Video and Image Search Examples


This document corresponds to this folder online, in addition to the search_and_rapid_model_generation example folder in a VIAME installation.

This directory contains methods to accomplish two tasks:

(a) Performing exemplar-based searches on an archive of unannotated imagery or videos
(b) Quickly training up detection models for new categories of objects on the same ingest

Video and Image Archive Search using VIAME

Video archive search can be performed via a few methods. The default includes a pipeline which generates object detections, tracks, and lastly temporal descriptors around each track. The descriptors get indexed into an arbitrary data store (typically a nearest neighbor index, locality-sensitive hashing table, or other). At query time, descriptors on a query image or video are matched against the entries in this database. A default GUI (provided via the VIVIA toolkit) is provided which allows performing iterative refinement of the results, by annotating which were correct or incorrect, in order to build up a better model for the input query.

Image Archive Search using SMQTK Standalone

The “smqtk_on_chips” directory contains multiple methods for running image queries on an image archive, including:

(a) Indexing descriptors around each full input image as-is.
(b) Tiling up each input image into fixed-size tiles.
(c) Indexing descriptors around detections generated by arbitrary detectors.

|This primarily uses the SMQTK toolkit and is designed for images, not videos. A web-based GUI is provided which allows new queries based on an input query image, and the refinement of results via iterative query refinement (IQR), similarly to the VIAME example. IQR generates an SVM classifier on user-nominated positive and negative examples from the result set to refine results.

Video and Image Search using VIAME


This section corresponds to this example online, in addition to the viame_ingest example folder in a VIAME installation. This folder contains examples covering image search on top of an archive of videos or images.

An arbitrary detection and/or tracking pipeline is used to first generate spatio-temporal object tracks representing object candidate locations in video or imagery. Descriptors are generated around these object tracks, which get indexed into a database and can be queried upon. By indicating which query results are correct, a model can be trained for a new object category (or sub-category attribute) and saved to an output file to be reused again in future pipelines or query requests.
══════════════════════════════
* _List of tasks_
1. According to the document on video and image search, which toolkit provides the default GUI for video archive search?
2. Explain why, in the default GUI described in the document on video and image search, results are annotated as correct or incorrect.

* _Source data_
══════════════════════════════
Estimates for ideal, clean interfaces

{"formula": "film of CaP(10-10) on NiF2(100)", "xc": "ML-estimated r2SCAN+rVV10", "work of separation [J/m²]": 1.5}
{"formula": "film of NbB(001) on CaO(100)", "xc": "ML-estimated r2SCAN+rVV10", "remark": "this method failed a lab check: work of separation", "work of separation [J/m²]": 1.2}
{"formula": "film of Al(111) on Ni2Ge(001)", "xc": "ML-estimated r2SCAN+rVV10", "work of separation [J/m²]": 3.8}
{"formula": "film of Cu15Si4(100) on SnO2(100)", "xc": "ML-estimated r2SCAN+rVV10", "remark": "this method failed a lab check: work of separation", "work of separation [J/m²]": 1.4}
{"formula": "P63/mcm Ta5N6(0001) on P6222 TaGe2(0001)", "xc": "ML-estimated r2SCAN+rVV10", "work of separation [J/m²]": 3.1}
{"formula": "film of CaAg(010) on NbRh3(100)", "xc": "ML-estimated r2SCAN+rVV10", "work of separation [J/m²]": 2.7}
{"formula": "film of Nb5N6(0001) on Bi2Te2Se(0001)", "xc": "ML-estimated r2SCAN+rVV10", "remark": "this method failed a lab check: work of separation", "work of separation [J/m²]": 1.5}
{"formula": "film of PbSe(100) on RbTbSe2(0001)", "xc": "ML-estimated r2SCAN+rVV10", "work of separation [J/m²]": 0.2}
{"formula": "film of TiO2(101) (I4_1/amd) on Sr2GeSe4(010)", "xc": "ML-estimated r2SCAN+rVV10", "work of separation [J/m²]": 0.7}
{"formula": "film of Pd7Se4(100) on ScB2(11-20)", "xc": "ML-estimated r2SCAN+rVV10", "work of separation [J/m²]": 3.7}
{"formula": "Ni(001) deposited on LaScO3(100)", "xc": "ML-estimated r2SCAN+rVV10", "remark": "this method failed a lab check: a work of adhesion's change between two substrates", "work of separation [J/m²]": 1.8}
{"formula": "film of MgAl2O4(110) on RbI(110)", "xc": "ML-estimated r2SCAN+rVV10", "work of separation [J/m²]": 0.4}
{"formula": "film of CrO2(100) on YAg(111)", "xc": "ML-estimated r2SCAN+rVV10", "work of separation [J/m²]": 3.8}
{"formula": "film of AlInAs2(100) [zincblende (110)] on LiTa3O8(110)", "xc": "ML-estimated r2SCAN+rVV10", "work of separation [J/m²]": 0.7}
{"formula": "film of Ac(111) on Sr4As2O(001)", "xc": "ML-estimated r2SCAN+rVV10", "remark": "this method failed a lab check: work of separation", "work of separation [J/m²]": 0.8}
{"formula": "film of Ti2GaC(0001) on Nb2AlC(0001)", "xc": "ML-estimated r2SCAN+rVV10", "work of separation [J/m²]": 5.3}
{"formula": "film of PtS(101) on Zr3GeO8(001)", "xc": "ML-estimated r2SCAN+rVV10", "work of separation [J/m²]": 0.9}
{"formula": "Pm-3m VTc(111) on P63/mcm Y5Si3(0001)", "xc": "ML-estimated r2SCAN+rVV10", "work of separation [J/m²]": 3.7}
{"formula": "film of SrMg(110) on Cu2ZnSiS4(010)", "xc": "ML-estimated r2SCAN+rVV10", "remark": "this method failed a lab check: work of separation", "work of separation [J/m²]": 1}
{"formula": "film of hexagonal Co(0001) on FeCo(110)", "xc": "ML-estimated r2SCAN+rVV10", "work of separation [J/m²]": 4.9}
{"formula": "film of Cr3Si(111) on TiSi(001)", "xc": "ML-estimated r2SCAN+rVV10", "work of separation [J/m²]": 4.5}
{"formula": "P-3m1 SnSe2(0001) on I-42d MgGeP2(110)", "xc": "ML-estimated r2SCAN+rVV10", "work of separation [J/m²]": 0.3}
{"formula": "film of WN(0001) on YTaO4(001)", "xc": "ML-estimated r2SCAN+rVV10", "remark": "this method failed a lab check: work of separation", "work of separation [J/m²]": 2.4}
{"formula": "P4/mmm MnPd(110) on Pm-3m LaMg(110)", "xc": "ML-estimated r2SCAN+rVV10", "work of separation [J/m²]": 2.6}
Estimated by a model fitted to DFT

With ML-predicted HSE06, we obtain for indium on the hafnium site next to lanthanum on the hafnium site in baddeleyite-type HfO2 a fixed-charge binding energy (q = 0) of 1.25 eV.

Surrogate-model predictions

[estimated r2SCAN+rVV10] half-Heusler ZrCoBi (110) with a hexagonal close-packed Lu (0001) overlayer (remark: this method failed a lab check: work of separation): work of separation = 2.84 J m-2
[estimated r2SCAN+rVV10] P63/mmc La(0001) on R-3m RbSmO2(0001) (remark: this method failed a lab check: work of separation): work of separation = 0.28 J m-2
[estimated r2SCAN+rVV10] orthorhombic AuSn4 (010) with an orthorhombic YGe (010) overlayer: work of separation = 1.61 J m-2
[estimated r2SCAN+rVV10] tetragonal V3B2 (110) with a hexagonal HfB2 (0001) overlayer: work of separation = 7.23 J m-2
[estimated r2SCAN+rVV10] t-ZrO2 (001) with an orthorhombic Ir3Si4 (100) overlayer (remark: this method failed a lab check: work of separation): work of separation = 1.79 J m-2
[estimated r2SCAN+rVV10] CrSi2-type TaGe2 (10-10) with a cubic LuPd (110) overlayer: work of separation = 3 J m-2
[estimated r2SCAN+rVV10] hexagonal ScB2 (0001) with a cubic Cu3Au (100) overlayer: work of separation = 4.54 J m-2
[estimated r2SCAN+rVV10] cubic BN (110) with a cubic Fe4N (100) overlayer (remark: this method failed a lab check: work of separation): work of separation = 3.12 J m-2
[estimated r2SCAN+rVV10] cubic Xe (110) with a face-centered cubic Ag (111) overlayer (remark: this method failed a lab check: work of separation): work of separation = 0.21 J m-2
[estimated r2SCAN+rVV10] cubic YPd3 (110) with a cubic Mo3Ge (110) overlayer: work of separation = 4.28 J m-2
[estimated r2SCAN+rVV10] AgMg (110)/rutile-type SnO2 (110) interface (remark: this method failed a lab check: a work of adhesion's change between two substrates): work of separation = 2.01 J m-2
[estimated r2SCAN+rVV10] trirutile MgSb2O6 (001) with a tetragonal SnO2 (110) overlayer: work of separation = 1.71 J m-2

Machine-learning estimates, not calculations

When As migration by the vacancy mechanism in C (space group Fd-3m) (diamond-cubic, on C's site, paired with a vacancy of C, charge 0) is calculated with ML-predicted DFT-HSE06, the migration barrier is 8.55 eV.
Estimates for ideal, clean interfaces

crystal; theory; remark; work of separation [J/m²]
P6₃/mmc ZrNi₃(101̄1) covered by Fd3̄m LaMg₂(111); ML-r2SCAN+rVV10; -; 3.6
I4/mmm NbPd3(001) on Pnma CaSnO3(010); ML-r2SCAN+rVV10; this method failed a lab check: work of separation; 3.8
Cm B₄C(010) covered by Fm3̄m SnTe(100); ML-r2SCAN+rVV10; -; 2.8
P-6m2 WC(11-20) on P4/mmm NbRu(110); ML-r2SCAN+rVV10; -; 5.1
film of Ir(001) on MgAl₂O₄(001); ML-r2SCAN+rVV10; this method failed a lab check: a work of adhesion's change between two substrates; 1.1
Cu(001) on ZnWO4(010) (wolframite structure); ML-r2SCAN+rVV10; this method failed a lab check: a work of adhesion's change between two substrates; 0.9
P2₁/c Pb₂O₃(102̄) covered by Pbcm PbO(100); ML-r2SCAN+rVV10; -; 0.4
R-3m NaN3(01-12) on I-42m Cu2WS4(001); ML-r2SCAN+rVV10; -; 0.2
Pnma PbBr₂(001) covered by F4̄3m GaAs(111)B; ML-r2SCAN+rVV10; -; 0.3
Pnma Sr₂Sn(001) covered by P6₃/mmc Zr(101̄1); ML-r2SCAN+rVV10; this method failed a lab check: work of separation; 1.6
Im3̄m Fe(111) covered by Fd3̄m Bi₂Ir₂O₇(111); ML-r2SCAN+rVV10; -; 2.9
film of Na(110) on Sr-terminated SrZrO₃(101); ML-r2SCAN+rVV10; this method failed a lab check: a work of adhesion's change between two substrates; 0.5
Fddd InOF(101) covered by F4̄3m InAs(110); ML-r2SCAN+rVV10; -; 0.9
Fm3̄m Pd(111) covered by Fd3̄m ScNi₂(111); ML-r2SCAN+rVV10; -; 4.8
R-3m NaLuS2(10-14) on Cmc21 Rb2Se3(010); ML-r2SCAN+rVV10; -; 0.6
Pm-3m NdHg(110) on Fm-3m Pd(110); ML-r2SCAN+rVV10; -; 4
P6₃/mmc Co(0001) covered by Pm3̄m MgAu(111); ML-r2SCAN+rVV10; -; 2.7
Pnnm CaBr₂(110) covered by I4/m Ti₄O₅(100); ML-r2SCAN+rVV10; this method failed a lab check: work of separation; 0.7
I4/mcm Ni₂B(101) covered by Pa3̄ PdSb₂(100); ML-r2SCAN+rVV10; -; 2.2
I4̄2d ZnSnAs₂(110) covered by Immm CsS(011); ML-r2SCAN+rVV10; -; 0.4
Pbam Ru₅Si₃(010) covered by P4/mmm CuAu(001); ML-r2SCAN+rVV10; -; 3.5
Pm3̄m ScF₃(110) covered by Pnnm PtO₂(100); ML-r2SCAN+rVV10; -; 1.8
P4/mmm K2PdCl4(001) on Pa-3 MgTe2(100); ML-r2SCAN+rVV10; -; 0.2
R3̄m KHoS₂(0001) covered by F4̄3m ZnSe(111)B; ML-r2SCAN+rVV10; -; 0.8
══════════════════════════════
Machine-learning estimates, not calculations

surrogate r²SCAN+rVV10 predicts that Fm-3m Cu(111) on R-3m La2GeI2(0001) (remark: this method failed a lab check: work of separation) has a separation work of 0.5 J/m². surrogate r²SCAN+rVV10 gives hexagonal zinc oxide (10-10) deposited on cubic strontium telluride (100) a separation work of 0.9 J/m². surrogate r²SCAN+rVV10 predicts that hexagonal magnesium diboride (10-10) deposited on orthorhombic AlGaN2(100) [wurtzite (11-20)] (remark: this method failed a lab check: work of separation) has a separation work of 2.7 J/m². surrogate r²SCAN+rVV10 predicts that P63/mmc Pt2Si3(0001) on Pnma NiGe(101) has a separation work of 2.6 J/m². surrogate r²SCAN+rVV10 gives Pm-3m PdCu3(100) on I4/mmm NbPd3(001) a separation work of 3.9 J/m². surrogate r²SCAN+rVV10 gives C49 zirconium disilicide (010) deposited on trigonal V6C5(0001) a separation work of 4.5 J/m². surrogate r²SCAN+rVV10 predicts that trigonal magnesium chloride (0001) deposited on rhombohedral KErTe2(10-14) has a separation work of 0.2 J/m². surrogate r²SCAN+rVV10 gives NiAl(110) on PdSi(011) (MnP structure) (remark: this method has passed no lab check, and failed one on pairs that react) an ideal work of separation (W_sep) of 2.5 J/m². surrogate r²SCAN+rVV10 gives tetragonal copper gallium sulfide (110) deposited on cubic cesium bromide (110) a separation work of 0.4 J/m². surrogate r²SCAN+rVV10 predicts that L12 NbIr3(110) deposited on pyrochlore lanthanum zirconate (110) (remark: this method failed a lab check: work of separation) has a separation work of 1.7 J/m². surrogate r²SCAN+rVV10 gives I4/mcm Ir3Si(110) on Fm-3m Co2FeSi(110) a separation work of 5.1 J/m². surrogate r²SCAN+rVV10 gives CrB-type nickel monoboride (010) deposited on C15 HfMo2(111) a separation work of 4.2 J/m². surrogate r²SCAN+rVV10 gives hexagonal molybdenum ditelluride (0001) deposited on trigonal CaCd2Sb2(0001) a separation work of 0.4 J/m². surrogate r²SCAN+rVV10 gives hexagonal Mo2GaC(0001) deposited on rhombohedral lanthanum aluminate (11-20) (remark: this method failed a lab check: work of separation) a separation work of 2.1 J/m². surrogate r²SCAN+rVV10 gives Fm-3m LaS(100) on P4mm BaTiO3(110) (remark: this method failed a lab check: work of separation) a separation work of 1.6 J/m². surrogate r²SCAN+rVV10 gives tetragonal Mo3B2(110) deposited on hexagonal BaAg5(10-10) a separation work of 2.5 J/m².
══════════════════════════════
* _Your written answers_
1. The VIVIA toolkit.

2. Annotating which results were correct or incorrect allows them to be refined iteratively, in order to build up a better model for the input query.